- _Task objective_:
Among the records below, find the lines that contain "clean" and copy each of them.

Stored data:
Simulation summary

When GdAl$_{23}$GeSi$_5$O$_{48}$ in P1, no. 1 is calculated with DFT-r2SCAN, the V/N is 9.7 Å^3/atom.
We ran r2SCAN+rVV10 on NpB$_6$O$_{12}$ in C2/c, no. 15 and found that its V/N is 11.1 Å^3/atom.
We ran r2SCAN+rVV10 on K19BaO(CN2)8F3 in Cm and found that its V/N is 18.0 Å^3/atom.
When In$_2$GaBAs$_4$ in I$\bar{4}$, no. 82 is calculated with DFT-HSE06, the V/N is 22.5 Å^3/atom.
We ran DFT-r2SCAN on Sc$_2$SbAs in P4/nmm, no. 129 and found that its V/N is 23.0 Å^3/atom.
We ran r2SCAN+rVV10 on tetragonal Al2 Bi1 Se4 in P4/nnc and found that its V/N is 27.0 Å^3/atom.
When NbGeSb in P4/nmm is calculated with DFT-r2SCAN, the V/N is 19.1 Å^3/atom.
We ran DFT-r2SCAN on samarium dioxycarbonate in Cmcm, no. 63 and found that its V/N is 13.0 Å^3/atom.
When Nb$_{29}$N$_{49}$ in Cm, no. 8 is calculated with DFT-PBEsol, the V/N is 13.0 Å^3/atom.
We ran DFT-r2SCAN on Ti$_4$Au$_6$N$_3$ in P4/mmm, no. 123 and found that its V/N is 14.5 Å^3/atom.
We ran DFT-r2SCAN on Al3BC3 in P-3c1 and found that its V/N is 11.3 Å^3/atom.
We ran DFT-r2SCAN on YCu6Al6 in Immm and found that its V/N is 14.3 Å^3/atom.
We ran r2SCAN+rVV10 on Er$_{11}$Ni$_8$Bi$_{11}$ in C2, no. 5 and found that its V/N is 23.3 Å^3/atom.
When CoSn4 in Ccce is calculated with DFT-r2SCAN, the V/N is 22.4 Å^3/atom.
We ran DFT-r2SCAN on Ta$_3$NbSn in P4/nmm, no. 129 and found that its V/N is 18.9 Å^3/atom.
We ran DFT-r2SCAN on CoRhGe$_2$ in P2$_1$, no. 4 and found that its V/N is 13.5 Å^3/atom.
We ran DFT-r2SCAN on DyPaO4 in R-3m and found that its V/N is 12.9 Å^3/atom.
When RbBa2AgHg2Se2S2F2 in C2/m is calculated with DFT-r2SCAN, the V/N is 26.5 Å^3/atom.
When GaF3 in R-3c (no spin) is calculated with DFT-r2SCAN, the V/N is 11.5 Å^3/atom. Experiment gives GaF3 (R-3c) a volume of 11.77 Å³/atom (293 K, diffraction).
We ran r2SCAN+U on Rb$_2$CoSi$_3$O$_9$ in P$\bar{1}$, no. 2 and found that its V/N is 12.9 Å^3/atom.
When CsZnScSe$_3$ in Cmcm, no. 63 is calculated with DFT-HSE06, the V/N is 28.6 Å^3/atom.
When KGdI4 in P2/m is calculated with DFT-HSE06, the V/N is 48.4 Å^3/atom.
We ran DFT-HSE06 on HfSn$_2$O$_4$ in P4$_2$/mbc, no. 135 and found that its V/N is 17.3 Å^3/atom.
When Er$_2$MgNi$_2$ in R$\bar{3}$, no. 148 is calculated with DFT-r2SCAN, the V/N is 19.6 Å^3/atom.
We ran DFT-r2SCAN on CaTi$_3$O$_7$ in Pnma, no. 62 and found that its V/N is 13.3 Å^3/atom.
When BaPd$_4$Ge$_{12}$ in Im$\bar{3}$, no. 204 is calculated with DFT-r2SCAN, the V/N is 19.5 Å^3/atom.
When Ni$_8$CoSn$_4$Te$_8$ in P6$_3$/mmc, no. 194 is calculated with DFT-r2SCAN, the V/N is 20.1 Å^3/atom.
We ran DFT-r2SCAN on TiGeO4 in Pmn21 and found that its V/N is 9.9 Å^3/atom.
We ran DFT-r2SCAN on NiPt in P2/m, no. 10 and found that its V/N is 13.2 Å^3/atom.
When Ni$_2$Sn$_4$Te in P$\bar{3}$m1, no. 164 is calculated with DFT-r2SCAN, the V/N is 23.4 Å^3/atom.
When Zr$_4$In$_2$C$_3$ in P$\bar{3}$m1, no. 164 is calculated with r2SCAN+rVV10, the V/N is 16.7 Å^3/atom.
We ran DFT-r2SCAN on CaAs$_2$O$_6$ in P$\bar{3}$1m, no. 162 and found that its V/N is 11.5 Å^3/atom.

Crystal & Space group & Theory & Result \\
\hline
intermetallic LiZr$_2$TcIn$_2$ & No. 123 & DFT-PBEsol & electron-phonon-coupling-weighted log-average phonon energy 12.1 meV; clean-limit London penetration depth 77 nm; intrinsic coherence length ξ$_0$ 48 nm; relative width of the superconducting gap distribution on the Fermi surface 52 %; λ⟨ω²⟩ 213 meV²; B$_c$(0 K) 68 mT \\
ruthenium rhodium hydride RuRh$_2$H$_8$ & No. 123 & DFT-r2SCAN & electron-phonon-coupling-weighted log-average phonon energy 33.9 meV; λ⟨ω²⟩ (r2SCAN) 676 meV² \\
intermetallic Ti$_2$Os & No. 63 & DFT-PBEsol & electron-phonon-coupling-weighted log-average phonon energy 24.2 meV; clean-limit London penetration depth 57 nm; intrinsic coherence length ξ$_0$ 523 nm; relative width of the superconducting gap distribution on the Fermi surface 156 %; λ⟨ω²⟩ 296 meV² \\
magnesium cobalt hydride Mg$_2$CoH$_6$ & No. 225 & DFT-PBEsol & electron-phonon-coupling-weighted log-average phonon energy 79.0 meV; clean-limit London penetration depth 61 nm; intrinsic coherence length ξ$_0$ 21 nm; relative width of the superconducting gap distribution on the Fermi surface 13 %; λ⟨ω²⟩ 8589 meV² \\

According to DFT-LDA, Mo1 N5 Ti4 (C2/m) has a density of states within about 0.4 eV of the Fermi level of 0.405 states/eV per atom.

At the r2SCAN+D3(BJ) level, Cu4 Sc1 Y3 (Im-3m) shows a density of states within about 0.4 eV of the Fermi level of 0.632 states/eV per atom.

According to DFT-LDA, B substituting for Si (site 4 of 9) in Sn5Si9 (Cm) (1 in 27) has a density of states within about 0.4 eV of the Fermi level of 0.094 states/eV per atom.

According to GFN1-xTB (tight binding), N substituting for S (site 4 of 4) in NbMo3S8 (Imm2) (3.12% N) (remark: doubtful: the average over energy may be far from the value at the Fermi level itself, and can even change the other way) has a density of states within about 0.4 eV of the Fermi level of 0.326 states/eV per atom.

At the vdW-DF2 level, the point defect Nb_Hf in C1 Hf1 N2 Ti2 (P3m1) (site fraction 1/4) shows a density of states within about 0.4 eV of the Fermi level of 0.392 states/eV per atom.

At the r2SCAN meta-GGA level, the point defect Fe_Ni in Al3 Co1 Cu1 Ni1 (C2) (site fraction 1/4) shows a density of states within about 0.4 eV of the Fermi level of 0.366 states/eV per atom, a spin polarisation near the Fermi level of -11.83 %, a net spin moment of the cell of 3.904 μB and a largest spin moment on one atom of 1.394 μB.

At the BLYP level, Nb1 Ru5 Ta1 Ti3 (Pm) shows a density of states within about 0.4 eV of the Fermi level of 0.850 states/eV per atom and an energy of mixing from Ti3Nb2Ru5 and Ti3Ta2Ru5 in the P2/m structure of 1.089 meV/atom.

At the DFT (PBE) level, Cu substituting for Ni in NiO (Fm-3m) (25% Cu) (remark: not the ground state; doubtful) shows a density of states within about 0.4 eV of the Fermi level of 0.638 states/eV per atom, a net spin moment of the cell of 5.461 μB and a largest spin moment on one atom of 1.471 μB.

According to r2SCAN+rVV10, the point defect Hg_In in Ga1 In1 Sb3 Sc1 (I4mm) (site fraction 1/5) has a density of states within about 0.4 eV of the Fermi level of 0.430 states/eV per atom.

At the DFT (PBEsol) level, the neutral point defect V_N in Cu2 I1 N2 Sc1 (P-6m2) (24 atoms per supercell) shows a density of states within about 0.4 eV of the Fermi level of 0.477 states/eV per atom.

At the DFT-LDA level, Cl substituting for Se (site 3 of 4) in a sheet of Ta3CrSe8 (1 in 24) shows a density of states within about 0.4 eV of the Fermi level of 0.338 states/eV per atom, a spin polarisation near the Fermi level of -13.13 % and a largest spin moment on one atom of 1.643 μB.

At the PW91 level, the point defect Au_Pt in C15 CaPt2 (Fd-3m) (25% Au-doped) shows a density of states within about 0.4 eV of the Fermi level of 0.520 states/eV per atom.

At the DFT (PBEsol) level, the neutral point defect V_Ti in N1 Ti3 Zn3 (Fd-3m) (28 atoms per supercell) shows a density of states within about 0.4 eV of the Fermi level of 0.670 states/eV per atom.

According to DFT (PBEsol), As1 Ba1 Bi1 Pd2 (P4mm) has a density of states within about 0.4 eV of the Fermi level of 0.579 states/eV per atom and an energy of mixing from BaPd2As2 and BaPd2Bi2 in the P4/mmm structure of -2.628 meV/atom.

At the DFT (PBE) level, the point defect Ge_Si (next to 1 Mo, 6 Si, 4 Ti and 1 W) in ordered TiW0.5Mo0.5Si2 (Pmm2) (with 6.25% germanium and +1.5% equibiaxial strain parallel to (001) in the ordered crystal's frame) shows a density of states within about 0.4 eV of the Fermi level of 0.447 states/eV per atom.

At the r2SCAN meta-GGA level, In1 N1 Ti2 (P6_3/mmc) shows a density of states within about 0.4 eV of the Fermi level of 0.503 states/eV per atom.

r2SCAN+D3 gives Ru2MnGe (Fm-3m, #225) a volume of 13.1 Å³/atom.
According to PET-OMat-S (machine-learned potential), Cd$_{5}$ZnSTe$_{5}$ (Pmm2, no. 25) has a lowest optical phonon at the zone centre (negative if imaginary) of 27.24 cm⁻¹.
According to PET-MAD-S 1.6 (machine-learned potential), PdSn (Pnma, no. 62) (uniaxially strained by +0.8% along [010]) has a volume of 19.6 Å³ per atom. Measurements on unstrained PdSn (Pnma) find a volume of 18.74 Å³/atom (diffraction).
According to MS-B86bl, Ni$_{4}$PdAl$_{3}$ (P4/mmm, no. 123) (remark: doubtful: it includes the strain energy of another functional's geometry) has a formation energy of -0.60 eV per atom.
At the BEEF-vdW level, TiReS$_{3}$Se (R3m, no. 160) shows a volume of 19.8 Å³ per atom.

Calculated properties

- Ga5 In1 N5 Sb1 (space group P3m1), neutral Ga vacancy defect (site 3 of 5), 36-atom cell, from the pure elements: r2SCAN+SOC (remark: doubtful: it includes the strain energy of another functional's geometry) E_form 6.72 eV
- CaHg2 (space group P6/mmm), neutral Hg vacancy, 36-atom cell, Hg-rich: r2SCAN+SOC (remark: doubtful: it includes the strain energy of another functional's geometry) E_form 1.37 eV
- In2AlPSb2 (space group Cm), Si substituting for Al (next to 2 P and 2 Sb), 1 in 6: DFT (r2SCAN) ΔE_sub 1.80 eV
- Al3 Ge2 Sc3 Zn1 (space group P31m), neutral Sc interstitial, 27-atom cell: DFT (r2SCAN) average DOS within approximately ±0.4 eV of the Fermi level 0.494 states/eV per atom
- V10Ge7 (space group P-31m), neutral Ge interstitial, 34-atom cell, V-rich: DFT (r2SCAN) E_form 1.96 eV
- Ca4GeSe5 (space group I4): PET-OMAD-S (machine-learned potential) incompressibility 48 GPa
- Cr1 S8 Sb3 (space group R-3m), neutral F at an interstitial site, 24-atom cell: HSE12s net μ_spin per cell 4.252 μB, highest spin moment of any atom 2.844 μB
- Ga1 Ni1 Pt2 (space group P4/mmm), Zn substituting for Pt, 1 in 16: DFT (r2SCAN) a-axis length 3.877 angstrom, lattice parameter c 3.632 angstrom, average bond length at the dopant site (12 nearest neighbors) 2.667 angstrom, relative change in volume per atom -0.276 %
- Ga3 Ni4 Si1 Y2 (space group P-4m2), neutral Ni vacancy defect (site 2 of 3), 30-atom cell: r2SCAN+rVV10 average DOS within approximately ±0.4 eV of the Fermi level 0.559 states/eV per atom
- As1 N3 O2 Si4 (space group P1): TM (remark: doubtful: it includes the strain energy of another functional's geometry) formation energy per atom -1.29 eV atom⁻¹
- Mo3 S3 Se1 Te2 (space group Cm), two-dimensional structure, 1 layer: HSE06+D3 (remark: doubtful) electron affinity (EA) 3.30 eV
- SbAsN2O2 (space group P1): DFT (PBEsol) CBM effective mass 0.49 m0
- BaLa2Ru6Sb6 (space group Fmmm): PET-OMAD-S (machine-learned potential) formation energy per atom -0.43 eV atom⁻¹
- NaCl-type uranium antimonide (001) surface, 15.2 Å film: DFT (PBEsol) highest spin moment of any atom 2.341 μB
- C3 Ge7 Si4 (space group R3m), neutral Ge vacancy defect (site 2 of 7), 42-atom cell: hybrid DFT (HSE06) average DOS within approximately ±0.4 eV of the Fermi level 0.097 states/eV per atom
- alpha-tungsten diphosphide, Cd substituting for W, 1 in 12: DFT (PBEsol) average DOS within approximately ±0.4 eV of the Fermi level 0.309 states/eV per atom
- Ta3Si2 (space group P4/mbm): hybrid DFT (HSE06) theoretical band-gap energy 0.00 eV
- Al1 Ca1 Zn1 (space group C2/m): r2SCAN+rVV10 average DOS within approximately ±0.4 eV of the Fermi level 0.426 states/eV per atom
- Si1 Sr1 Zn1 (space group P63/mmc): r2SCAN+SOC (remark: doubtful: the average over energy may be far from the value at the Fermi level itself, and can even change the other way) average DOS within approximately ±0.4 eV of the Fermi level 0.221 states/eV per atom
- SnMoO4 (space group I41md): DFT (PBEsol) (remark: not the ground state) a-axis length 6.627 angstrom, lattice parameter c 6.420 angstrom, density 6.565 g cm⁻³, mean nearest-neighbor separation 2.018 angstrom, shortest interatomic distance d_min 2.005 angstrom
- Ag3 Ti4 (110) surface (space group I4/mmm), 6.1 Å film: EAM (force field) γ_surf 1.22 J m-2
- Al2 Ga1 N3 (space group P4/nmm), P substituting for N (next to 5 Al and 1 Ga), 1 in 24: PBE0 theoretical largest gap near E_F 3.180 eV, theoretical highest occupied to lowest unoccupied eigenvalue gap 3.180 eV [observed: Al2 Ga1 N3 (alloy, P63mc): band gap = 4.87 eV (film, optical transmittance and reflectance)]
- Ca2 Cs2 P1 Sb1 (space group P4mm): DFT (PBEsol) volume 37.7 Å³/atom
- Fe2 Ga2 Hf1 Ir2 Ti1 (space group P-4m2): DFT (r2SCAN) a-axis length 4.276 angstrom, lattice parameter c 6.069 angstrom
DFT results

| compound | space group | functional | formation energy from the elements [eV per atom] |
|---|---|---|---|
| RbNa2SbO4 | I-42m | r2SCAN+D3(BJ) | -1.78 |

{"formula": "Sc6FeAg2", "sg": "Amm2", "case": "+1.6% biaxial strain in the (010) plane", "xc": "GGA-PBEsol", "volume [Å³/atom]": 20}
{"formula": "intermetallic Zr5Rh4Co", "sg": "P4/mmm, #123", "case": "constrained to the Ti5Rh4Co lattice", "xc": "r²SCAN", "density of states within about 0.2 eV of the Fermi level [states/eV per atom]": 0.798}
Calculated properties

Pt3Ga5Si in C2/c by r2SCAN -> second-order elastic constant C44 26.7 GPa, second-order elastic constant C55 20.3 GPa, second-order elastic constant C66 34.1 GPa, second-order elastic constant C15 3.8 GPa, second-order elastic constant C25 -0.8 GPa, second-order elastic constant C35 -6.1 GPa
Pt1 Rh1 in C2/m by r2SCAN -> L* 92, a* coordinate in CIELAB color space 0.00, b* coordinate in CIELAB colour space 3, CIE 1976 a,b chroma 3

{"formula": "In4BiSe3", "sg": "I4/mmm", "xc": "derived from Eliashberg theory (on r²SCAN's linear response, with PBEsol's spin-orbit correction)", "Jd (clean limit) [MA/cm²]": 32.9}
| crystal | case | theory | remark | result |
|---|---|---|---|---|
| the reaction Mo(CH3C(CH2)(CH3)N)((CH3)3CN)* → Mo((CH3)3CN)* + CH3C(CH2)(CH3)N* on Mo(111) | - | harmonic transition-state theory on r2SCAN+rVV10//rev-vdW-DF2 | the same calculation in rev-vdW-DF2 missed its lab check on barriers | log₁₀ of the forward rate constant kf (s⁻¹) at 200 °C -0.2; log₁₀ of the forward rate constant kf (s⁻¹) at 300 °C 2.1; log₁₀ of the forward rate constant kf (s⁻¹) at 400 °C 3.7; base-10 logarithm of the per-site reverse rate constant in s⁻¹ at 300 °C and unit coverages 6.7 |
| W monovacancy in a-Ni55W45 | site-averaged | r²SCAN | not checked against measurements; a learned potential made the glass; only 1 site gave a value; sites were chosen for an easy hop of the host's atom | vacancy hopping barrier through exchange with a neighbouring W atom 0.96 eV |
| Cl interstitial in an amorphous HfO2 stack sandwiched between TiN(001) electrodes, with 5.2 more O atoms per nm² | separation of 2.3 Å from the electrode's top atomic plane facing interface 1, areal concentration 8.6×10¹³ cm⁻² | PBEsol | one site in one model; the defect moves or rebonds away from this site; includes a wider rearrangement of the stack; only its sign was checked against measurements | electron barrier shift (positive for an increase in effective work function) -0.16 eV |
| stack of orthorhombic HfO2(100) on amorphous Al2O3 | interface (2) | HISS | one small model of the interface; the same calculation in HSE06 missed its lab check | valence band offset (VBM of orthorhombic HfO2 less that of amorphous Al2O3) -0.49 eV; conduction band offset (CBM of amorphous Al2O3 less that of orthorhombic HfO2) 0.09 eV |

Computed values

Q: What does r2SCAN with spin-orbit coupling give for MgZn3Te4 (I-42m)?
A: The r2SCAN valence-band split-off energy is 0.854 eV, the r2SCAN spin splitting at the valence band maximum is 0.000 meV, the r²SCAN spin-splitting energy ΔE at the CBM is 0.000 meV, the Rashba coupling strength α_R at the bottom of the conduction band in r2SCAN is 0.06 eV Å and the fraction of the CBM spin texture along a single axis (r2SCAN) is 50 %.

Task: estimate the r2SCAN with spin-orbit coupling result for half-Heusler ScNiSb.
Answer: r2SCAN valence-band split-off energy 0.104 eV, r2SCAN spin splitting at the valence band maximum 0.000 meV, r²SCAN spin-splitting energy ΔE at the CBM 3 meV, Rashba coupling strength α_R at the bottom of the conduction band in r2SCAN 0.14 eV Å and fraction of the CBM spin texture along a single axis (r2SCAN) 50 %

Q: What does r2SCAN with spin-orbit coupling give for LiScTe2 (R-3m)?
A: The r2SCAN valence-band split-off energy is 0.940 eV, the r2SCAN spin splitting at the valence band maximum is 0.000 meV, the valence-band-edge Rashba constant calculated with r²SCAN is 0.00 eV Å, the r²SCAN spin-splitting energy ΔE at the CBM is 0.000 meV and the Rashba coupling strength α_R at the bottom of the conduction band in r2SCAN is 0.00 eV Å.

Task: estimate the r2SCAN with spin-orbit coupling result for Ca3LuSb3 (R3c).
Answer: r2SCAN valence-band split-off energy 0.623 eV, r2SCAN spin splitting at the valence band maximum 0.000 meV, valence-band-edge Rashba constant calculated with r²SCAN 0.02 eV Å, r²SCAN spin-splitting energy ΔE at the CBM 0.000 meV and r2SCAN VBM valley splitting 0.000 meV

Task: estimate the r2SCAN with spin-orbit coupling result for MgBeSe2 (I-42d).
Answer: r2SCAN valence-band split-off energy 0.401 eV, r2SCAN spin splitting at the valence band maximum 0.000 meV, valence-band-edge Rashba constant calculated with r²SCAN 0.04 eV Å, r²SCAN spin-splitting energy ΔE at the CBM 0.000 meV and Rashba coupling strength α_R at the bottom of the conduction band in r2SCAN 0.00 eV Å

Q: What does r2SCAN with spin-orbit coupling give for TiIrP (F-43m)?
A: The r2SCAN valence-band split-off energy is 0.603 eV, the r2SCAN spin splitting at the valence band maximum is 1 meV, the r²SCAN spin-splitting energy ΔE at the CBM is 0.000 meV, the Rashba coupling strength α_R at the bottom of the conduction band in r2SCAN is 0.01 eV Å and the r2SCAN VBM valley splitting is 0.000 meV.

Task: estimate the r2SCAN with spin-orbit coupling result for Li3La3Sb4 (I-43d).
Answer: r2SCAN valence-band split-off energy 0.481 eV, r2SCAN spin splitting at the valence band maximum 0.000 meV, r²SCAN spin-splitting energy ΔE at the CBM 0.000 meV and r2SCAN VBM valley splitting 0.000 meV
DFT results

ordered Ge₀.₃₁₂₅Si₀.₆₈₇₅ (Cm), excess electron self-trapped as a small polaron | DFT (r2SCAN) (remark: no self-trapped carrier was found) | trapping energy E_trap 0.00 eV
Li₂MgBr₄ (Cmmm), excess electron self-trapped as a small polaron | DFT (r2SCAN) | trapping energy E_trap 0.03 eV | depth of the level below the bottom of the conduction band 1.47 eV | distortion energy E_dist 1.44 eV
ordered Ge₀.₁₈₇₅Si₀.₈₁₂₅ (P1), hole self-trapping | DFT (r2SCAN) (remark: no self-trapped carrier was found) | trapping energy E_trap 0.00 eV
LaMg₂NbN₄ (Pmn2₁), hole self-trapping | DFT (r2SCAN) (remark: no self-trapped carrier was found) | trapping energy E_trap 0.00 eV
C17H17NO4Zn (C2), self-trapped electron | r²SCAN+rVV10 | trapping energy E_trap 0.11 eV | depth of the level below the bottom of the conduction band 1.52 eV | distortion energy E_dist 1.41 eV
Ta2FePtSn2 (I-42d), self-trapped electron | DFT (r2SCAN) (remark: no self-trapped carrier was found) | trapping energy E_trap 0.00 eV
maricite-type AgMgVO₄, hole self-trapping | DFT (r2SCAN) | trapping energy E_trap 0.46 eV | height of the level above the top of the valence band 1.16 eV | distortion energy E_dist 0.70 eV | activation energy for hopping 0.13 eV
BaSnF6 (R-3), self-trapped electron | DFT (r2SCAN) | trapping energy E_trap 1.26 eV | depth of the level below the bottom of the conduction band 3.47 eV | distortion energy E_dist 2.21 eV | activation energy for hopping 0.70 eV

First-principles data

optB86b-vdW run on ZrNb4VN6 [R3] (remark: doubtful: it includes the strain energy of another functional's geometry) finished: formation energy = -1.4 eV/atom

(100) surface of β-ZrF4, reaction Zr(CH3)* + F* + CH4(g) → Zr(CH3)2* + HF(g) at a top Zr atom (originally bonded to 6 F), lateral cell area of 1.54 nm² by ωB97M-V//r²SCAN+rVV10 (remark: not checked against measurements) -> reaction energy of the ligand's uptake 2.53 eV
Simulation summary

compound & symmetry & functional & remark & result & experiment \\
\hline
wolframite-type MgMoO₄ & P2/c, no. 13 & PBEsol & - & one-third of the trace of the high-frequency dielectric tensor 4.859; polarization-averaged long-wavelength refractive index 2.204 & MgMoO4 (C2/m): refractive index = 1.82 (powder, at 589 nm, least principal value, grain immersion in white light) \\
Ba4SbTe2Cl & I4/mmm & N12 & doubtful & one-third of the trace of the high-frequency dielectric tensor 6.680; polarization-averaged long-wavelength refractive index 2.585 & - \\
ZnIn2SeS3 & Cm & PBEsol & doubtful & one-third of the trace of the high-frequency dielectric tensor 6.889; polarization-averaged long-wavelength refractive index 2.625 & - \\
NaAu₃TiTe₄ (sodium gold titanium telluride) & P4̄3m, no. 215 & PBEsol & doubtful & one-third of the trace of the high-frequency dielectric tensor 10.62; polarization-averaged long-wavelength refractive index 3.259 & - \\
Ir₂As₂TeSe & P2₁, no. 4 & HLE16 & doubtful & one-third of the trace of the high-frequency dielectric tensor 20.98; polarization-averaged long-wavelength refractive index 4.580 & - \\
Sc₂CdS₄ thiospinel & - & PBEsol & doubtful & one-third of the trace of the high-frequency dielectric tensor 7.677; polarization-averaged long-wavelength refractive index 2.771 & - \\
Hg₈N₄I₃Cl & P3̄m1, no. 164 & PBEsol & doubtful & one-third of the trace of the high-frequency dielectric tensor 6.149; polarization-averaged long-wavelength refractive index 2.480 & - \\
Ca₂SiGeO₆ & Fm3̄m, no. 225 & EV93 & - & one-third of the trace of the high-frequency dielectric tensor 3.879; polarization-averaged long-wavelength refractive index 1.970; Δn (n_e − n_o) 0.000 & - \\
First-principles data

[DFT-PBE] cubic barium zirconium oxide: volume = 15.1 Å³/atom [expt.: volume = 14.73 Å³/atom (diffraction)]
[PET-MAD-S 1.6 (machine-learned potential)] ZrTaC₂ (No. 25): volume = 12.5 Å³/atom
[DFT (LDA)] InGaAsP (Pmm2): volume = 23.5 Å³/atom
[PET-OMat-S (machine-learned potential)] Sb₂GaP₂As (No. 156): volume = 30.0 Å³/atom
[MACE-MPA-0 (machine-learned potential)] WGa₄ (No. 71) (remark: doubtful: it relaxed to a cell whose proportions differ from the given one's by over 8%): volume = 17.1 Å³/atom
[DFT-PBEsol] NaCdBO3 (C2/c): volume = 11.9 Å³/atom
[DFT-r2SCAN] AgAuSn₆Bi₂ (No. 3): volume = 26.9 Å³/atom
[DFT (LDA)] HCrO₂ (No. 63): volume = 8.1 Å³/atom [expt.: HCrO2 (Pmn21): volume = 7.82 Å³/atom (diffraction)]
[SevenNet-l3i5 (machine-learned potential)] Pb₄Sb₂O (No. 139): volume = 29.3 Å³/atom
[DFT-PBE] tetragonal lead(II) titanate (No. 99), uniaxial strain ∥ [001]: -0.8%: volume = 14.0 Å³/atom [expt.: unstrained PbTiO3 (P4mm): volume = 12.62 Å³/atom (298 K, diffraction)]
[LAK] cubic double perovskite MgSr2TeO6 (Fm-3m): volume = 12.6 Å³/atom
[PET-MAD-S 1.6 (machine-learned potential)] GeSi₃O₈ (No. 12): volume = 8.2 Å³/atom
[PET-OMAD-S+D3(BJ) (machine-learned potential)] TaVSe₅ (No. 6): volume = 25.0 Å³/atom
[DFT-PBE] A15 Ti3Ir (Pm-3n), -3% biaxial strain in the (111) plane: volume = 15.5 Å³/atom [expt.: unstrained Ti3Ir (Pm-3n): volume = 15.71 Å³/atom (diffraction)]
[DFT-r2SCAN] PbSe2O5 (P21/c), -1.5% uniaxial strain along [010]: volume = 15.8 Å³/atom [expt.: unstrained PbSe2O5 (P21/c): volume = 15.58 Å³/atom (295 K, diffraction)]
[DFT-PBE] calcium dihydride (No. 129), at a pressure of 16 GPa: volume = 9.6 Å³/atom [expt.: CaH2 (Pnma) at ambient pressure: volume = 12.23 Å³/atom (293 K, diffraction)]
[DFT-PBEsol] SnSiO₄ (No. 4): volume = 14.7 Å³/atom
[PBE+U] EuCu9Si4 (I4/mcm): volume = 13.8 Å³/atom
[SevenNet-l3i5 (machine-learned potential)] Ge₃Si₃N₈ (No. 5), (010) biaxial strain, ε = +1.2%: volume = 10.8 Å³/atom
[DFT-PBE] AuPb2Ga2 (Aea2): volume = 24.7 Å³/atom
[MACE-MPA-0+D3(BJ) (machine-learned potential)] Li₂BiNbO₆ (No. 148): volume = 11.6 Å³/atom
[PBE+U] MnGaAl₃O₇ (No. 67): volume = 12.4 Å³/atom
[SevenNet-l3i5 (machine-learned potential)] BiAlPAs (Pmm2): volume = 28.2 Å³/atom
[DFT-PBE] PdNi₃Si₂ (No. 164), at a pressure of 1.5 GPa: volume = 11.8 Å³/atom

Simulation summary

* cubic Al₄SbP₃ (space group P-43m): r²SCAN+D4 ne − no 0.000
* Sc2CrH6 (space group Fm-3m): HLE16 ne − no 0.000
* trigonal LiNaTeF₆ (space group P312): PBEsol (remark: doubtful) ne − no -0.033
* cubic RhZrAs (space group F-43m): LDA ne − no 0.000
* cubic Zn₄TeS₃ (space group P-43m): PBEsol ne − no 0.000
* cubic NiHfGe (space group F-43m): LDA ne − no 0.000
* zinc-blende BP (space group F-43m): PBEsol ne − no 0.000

- _Solution below_:
intermetallic LiZr$_2$TcIn$_2$ & No. 123 & DFT-PBEsol & electron-phonon-coupling-weighted log-average phonon energy 12.1 meV; clean-limit London penetration depth 77 nm; intrinsic coherence length ξ$_0$ 48 nm; relative width of the superconducting gap distribution on the Fermi surface 52 %; λ⟨ω²⟩ 213 meV²; B$_c$(0 K) 68 mT \\
intermetallic Ti$_2$Os & No. 63 & DFT-PBEsol & electron-phonon-coupling-weighted log-average phonon energy 24.2 meV; clean-limit London penetration depth 57 nm; intrinsic coherence length ξ$_0$ 523 nm; relative width of the superconducting gap distribution on the Fermi surface 156 %; λ⟨ω²⟩ 296 meV² \\
magnesium cobalt hydride Mg$_2$CoH$_6$ & No. 225 & DFT-PBEsol & electron-phonon-coupling-weighted log-average phonon energy 79.0 meV; clean-limit London penetration depth 61 nm; intrinsic coherence length ξ$_0$ 21 nm; relative width of the superconducting gap distribution on the Fermi surface 13 %; λ⟨ω²⟩ 8589 meV² \\
{"formula": "In4BiSe3", "sg": "I4/mmm", "xc": "derived from Eliashberg theory (on r²SCAN's linear response, with PBEsol's spin-orbit correction)", "Jd (clean limit) [MA/cm²]": 32.9}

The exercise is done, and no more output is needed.